We will not witness joy erupting across the land, the way it did in 1997 when Tony Blair saw off the Tories in a landslide victory after 18 years of Tory rule. I danced on a street in London’s Covent Garden; strangers kissed and hugged; optimism filled the air. Until his catastrophic alliance with George W Bush and the Iraq War. But despite his dodgy rich backers and friends, Blair delivered positive change for the underprivileged, indeed most Britons. When he spoke stirringly about education, education, education, he meant it. I despise what he became but give him due credit for making a real difference.

Labour voters who feel as torn and unhappy are told by today’s Starmerites and yesterday’s Blairites to trust the party’s leader and not to betray the future, ripening nicely, waiting to be seized. At an event this week, a Labour peer was visibly furious when I told him exactly what I have written here. “Why can’t you wait till we win? It will all turn out right.” Right, yeah, that’s the problem. And trust too. When Starmer steers the party this way and that, turns Labour into a monocultural behemoth and is savagely intolerant of any dissent, it fills many of us with burning mistrust.

Others, though, are cool with all of that. The cross Lord above blindly backs “our future prime minister”; Rafael Behr in The Guardian issues a rallying cry of first, let’s get the Tories out and then fix our broken system. Tom Baldwin, a former Labour adviser, in his new biography praises Starmer lavishly for focusing entirely on winning and approvingly quotes Chris Ward, a political insider close to Starmer: “…he didn’t spend his life in the Labour Party, and it isn’t his whole life, even now. It’s why he could win the leadership contest from the soft left and now lead it from the centre right.” All political parties have such loyal tribalists. I’m so glad I am not one.
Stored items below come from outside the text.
Crystal, Symmetry, System, Theory, Remark, Result
KY2AgO4, P-3m1, -, ML-DFT (r2SCAN), without LO-TO splitting, maximum zone-center phonon frequency (no LO-TO splitting) 616 cm^-1
Y2Ti2SiO9, C2/m, "(10-1) surface, from the bulk band edges", ML-hybrid DFT (HSE06), -, ionization potential (IP) 8.14 eV
Ca5YSe6, C2/m, -, ML-r²SCAN+rVV10, -, predicted bandgap energy 0.00 eV
CuSiO3, Pbcn, -, ML-r²SCAN+U, -, modulus of rigidity 39.6 GPa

According to ML-HSE06 hybrid DFT, the (1 0 3) facet of MgClF in P4/nmm, #129 (from the bulk band edges) has an ionization potential of 9.01 eV.

According to an ML model of the study of adsorption in HSE06 (starting from r²SCAN's structures), the (0001) facet of Ni3GaTe2 in P63/mmc, #194 has a ΔE_ads(HCOO) at the HSE06 level of 0.29 eV.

After the shameful chaos over the Scottish National Party vote demanding an immediate ceasefire in Gaza. Starmer and his well-trained crew tepidly called for “an immediate, humanitarian ceasefire”. That vote was passed. This call was only made, I think, because of the by-election in Rochdale. Day after day, the shadow team saw the horrific death toll of Palestinian civilians, and made strong statements about Israel’s right to defend itself. This motion was put forward because they realised voters would punish them. Political cynicism is always bad. But this Labour manoeuvre is truly, exceptionally obnoxious.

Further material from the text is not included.